• _What you will do_: With both ends included, repeat exactly the lines of the entries below from the one containing "HSE12s predicts that" down to the one containing "hybrid DFT (HSE06) predicts that a", and no others.

• _Information_:

* * * * * * *

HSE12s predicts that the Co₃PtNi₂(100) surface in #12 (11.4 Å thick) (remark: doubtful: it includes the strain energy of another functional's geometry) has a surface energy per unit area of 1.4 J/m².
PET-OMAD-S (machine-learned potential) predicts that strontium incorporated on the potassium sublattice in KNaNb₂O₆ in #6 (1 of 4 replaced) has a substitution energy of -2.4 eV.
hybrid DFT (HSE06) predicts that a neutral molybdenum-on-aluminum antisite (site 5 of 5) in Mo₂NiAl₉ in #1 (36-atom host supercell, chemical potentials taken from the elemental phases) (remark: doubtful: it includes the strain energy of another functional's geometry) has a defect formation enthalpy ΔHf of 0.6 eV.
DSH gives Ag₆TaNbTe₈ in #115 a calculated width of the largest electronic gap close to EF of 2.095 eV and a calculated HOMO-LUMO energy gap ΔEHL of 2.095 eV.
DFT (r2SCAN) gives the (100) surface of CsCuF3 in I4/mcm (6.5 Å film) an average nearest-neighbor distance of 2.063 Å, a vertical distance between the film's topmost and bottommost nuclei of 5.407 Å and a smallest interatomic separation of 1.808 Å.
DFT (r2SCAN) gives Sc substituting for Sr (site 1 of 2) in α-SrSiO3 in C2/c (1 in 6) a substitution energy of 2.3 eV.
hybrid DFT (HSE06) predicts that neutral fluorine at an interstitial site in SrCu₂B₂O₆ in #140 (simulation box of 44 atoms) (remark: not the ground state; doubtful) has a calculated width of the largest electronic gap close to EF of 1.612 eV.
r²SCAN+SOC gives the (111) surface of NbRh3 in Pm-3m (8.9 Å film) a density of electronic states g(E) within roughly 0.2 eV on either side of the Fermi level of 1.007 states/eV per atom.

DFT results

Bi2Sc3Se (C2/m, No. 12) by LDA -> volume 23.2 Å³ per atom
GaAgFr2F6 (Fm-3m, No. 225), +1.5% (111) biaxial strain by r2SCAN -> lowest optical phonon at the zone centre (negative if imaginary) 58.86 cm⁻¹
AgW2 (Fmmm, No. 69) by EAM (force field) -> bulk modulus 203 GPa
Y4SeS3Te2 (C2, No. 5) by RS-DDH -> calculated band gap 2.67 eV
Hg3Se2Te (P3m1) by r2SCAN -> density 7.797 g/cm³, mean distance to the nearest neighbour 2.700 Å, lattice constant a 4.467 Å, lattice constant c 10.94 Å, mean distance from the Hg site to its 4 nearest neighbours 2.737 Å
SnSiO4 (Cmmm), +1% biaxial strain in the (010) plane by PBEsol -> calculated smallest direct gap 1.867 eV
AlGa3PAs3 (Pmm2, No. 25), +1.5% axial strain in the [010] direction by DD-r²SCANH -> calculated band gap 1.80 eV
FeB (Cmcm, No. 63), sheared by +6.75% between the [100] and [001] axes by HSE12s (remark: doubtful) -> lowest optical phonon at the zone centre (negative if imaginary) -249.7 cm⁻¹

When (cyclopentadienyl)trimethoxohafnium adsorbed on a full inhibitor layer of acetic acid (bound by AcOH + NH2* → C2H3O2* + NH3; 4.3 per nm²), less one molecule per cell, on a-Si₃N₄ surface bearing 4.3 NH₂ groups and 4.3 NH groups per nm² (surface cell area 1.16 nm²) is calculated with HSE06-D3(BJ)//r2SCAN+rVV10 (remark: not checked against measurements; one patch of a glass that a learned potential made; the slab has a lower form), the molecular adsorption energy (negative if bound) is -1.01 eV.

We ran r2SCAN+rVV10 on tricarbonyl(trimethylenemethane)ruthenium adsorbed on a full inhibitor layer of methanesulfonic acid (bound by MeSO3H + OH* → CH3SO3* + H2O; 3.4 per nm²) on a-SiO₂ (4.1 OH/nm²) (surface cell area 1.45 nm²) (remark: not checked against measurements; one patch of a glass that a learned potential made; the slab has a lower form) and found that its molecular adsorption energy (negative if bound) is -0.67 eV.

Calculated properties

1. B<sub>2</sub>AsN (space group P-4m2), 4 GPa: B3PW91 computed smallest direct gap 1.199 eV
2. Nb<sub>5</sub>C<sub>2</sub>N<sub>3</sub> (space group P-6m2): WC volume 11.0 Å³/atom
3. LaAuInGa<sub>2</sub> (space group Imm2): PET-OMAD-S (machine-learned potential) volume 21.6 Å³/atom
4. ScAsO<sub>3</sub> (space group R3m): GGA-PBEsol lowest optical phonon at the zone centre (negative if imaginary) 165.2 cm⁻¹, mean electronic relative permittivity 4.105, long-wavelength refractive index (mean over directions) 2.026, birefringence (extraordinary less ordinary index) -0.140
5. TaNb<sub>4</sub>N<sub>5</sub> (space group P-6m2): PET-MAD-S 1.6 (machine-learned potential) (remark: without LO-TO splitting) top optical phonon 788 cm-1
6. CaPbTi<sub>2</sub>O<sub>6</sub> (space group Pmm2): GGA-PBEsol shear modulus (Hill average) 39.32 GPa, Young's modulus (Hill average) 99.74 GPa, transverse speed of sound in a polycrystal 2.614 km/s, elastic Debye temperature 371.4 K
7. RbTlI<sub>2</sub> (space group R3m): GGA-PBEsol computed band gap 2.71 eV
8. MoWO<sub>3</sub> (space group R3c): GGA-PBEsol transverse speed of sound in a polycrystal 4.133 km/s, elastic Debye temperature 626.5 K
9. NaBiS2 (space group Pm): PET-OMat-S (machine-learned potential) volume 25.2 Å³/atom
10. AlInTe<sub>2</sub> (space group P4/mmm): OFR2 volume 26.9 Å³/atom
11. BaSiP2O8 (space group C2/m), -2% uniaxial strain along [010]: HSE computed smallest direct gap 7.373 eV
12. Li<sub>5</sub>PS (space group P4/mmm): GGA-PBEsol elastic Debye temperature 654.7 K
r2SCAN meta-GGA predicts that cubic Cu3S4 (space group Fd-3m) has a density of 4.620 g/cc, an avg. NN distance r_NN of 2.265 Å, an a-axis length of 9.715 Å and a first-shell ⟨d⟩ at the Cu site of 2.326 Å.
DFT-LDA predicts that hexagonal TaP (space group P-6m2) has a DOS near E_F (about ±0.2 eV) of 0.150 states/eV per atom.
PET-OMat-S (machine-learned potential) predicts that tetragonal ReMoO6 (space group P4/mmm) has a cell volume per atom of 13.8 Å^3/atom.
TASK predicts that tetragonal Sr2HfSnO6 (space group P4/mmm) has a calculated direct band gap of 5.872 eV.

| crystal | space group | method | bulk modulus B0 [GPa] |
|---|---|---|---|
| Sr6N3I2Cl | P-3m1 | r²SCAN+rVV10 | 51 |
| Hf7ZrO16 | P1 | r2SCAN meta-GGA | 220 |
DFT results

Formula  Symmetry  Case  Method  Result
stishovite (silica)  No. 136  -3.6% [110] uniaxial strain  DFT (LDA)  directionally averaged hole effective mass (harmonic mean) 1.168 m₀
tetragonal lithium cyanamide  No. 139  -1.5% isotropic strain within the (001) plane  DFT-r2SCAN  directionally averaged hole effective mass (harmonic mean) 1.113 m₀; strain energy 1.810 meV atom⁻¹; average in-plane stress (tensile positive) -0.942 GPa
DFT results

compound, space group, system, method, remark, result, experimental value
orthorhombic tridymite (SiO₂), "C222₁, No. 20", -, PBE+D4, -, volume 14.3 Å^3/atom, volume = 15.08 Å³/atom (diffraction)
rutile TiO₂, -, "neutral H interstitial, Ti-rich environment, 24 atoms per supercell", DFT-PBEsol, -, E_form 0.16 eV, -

* * * * * * *

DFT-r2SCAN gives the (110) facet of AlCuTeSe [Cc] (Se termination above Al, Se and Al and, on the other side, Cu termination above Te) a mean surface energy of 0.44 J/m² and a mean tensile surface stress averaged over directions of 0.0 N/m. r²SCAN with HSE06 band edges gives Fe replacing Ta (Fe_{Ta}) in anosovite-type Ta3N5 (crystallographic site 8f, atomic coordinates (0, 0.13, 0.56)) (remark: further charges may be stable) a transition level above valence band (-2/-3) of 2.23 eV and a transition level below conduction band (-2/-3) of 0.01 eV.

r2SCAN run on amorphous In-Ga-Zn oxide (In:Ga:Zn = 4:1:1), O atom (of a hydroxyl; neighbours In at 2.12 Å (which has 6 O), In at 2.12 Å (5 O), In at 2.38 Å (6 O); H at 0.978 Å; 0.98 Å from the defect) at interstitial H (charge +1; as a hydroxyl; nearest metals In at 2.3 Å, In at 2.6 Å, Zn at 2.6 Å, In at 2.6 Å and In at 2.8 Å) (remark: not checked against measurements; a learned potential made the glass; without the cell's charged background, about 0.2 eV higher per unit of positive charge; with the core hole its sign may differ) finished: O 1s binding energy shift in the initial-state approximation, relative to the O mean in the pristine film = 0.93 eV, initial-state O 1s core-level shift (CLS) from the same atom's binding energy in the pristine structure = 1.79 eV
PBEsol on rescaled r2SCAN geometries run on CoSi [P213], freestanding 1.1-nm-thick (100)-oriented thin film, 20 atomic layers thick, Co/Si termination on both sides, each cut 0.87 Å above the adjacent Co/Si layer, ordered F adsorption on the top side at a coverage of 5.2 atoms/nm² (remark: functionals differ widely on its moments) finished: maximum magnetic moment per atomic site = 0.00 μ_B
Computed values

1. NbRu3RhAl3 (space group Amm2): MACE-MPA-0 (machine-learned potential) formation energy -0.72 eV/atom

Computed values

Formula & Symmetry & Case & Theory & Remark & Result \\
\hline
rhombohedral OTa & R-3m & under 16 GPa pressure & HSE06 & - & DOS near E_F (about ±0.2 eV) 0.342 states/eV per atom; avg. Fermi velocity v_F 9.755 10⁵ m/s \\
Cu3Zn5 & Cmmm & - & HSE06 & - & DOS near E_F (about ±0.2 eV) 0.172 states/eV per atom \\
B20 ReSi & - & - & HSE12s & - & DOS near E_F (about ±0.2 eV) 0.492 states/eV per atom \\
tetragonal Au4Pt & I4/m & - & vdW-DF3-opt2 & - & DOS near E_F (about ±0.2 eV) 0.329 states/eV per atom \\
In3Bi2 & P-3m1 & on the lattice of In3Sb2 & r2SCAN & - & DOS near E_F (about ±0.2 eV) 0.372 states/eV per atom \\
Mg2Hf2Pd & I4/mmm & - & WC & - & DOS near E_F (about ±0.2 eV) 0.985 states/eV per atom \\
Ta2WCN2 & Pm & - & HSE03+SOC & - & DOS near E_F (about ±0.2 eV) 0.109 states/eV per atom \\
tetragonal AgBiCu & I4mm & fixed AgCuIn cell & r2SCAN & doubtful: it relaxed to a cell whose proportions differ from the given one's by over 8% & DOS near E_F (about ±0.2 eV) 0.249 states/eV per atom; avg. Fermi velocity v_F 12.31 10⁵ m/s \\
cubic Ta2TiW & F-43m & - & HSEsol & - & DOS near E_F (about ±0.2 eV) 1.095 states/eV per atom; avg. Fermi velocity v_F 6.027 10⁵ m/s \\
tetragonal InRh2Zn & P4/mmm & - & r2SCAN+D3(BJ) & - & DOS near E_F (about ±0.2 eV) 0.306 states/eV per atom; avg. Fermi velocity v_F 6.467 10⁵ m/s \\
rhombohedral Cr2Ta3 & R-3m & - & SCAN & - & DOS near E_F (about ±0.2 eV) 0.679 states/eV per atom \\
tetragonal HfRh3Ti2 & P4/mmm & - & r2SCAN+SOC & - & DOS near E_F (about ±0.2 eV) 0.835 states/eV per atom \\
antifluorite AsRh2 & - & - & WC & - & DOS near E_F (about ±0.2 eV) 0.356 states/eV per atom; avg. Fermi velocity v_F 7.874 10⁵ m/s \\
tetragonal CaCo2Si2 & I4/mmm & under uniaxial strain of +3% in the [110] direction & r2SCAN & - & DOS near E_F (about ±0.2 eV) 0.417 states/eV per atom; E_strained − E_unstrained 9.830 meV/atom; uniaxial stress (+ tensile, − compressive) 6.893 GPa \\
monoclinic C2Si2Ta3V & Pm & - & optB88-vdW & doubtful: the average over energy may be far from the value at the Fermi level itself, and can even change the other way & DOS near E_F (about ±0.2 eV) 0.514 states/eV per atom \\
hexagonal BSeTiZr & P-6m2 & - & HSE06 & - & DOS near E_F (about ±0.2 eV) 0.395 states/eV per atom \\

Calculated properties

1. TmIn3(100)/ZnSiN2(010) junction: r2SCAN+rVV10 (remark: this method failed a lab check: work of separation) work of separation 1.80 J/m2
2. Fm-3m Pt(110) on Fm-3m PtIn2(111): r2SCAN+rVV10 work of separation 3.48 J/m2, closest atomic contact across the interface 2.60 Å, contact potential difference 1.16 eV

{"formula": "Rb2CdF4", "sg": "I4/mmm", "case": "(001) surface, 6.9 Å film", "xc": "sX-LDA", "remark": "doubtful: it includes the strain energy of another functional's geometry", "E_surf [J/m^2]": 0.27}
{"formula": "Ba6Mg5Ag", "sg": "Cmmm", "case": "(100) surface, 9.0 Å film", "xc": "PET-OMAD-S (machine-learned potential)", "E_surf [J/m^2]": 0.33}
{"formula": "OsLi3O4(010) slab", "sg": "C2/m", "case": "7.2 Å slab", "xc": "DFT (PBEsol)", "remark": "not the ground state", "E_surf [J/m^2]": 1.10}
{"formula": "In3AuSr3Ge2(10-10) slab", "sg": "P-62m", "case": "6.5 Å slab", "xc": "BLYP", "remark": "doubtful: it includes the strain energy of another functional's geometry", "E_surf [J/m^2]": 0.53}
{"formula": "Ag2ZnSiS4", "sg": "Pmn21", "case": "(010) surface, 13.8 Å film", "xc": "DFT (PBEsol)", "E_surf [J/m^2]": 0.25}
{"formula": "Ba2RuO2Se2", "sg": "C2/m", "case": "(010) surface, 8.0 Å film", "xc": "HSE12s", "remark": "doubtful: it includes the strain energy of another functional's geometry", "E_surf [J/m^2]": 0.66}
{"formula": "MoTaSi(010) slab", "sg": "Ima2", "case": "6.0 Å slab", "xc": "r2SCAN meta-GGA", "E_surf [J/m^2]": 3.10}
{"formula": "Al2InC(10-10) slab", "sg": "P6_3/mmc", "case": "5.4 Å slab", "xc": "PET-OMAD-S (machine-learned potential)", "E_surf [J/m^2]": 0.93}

* * * * * * *

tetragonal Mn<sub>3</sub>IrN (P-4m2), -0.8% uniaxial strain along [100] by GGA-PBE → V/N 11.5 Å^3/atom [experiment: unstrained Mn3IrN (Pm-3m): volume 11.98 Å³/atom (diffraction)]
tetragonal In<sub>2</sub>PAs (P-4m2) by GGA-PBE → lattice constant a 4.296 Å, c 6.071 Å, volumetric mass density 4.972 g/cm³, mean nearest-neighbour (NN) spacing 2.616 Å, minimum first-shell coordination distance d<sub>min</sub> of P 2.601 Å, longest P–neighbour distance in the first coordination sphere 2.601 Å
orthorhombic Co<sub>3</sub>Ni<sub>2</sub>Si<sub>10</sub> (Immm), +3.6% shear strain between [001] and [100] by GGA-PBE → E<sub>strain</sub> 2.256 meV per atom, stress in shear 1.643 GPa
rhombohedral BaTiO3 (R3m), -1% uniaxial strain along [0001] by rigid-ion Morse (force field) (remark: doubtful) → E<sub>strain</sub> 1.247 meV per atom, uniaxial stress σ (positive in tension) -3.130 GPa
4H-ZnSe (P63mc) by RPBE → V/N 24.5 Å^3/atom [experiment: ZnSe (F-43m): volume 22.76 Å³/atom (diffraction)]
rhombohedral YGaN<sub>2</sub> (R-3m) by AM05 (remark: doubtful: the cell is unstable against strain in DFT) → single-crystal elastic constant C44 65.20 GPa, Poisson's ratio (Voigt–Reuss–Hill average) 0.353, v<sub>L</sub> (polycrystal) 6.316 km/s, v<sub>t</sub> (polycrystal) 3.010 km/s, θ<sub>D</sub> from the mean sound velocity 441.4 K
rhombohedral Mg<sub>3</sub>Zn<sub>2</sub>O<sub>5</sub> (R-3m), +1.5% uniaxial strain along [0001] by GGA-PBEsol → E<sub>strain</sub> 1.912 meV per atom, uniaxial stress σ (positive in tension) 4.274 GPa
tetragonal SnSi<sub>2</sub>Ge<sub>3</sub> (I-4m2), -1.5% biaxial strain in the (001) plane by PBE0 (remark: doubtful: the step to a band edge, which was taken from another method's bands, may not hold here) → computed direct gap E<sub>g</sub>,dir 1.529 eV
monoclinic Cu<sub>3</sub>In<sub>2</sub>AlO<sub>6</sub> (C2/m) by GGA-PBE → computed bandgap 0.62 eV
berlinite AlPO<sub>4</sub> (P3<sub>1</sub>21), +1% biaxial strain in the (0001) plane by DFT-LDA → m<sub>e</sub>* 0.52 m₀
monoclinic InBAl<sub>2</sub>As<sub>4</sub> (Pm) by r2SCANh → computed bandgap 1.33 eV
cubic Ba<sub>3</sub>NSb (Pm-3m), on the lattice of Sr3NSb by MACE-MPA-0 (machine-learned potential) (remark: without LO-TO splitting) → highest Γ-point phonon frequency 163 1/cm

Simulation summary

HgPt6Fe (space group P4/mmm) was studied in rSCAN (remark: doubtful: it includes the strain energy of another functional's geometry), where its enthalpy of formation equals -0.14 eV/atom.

* * * * * * *

• _Answer below_:
HSE12s predicts that the Co₃PtNi₂(100) surface in #12 (11.4 Å thick) (remark: doubtful: it includes the strain energy of another functional's geometry) has a surface energy per unit area of 1.4 J/m².
PET-OMAD-S (machine-learned potential) predicts that strontium incorporated on the potassium sublattice in KNaNb₂O₆ in #6 (1 of 4 replaced) has a substitution energy of -2.4 eV.
hybrid DFT (HSE06) predicts that a neutral molybdenum-on-aluminum antisite (site 5 of 5) in Mo₂NiAl₉ in #1 (36-atom host supercell, chemical potentials taken from the elemental phases) (remark: doubtful: it includes the strain energy of another functional's geometry) has a defect formation enthalpy ΔHf of 0.6 eV.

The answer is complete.